Challacombe is located within North Devon local authority area. Historically it formed part of Sherwill Hundred. It falls within Sherwill Deanery for ecclesiastical purposes. The Deaneries are used to arrange the typescript Church Notes of B.F.Cresswell which are held in the Westcountry Studies Library. The population was 158 in 1801 195 in 1901 . Figures for other years are available on the local studies website. In 1641/2 38 adult males signed the Protestation returns.
A parish history file is held in South Molton Library. You can look for other material on the community by using the place search on the main local studies database. Further historical information is also available on the Genuki website.
Maps: The image below is of the Challacombe area on Donn's one inch to the mile survey of 1765.
On the County Series Ordnance Survey mapping the area is to be found on 1:2,500 sheet 6/16,10/4 Six inch (1:10560) sheet 6SE,10NE
The National Grid reference for the centre of the area is SS692408. On the post 1945 National Grid Ordnance Survey mapping the sheets are: 1:10,000 (six inch to a mile: sheet SS64SE, 1:25,000 mapping: sheet Outdoor Leisure 09, Landranger (1:50,000) mapping: sheet 180. Geological sheet 293 also covers the area.

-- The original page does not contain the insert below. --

Calculated properties

We ran r2SCAN meta-GGA on a neutral B vacancy defect in KB2TaO6 (space group Pmn21, No. 31) (40-atom cell, from the pure elements) and found that its formation energy is 9.3 eV. We ran r2SCAN meta-GGA on SrCaHf2O6 (space group Imm2, No. 44) and found that its lattice constant a is 5.761 Å, its lattice constant b is 8.043 Å and its lattice constant c is 5.728 Å. We ran HSE06 hybrid DFT on a neutral O vacancy defect (site 2 of 4) in GdBiO3 (space group Cm, No. 8) (30-atom cell, from the pure elements) (remark: doubtful: it includes the strain energy of another functional's geometry) and found that its formation energy is 4.3 eV. When ErNiAl (space group P-62m, No. 189) is calculated with HSE03, the calculated band gap is 0.0 eV. When a neutral Co vacancy (site 1 of 2) in MoRu7Co2 (space group Cm) (30-atom cell) is calculated with r²SCAN+rVV10, the density of states within about 0.4 eV of the Fermi level is 1.016 states/eV per atom. When ZnCd3Hg2S6 (space group P1) is calculated with PET-OMat-S (machine-learned potential), the formation energy is -0.5 eV per atom. We ran DFT (PBEsol) on Pb on the Al site (site 3 of 4) in ScHf3Al8 (space group P3m1, No. 156) (1 in 24) and found that its density of states within about 0.4 eV of the Fermi level is 0.403 states/eV per atom. When MoVTe4 (space group Cm, No. 8) is calculated with r²SCAN+D3(BJ), the formation energy is -0.3 eV per atom. We ran vdW-DF-cx on LaPdGeP (100) (space group P4/nmm, No. 129) (6.2 Å film) and found that its work function is 3.5 eV. When a sheet of WSSe (space group Pmma) (1 layer) is calculated with TASK, the ionization energy is 5.4 eV. We ran DFT (PBEsol) on V2IrC (space group R3m, No. 160) and found that its formation energy is -0.6 eV per atom. When Pb substituting for Cd in chalcopyrite CdSnP2 (space group I-42d) (1 in 8) is calculated with DFT-LDA (remark: doubtful: it includes the strain energy of another functional's geometry), the substitution energy is 1.6 eV. We ran HSE06 hybrid DFT on Mo on the Bi site (6-fold site) in BiNbO4 (space group P-1, No. 2) (1 in 4) and found that its lattice constant a is 5.444 Å, its lattice constant b is 7.551 Å, its lattice constant c is 7.819 Å, its mean distance from the doped site to its 6 nearest neighbours is 2.145 Å and its change in volume per atom is -4.815 %. We ran HSE03 on tetragonal WO3 (space group P4/ncc, No. 130) (remark: doubtful: the cell's symmetry or starting geometry may have kept it from a lower structure) and found that its calculated smallest direct gap is 1.455 eV. As measured, WO3 (P21/c) has a smallest direct gap of 3.5 eV (direct optical gap, photoelectrochemical). When a neutral S vacancy (site 3 of 4) in Pb3SnS4 (space group Pm) (32-atom cell, from the pure elements) is calculated with HSE06 hybrid DFT (remark: doubtful: it includes the strain energy of another functional's geometry), the formation energy is 2.1 eV. We ran TASK on a neutral Te vacancy defect (site 3 of 4) in a sheet of ReTe2 (36-atom cell) and found that its calculated widest gap near the Fermi level is 0.887 eV and its calculated gap between filled and empty levels is 0.887 eV. We ran DFT (PBEsol) on MnPt3Cu (110) (space group Cmcm, No. 63) (7.6 Å film) (remark: not the ground state) and found that its magnetic moment is 0.9 μB per atom. We ran rev-vdW-DF2 on CaNi3Al2 (space group P6/mmm, No. 191) and found that its density of states within about 0.4 eV of the Fermi level is 0.448 states/eV per atom. When SrCa3Pd4Cu2Ge6 (space group Cm, No. 8) is calculated with r2SCAN meta-GGA, the formation energy is -0.6 eV per atom. When a neutral O interstitial in KCdN3O6 (space group R3, No. 146) (33-atom cell) is calculated with DSH, the calculated widest gap near the Fermi level is 6.790 eV and the calculated gap between filled and empty levels is 6.790 eV. When a (11-20)-oriented slab of CaAuAs (about 11 Å thick (on the ordered crystal's own axes), with Bi for the outermost As) is calculated with vdW-DF3-opt2 (remark: doubtful), the work function is 3.9 eV. We ran HSE06 hybrid DFT on a neutral As vacancy defect (site 4 of 4) in InGa5P2As4 (space group Cm, No. 8) (36-atom cell) and found that its calculated widest gap near the Fermi level is 0.593 eV and its calculated gap between filled and empty levels is 0.000 eV. We ran r²SCAN+rVV10 on Mn on the Al site in β1-Cu3Al (1 in 8) (remark: doubtful) and found that its substitution energy is 0.8 eV. When Bi4As2S3 (space group P-3m1, No. 164) is calculated with CAM-B3LYP (remark: doubtful: the k-mesh, or the interpolation on it, may be too coarse), the calculated widest gap near the Fermi level is 2.715 eV and the calculated gap between filled and empty levels is 2.715 eV.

Extract from Devon by W.G.Hoskins (1954), included by kind permission of the copyright holder:
CHALLACOMBE means "cold valley." It is a large moorland parish with scattered farms, of which Barton Town, Whitefield Barton, Radworthy, and Wallover Barton represent small Domesday manors. The last-named was "the farm of the Britons" and was probably a settlement of Celtic farmers which continued into Saxon times. The parish church (Holy Trinity) was completely rebuilt in 1850, except the W. tower, and again restored in 1874-5. It contains nothing of any age or interest except the font.
The upland moors of the parish have many groups of barrows, especially to the N. on Challacombe Common, where Chapman Barrows, extending into Lynton parish, form a group of a dozen large tumuli, some 12 ft. high and 300 ft. around. They are probably of Bronze Age date. In the SE. of the parish is Shoulsbarrow Castle ( 1,528 ft.), commanding magnificent views over North Devon. It is a square earthwork, protected by a second valIum on the N. and E. sides, but its age and purpose are uncertain. There is a tradition that Alfred held it against the Danes. (V.C.H. Devon, 595-6.)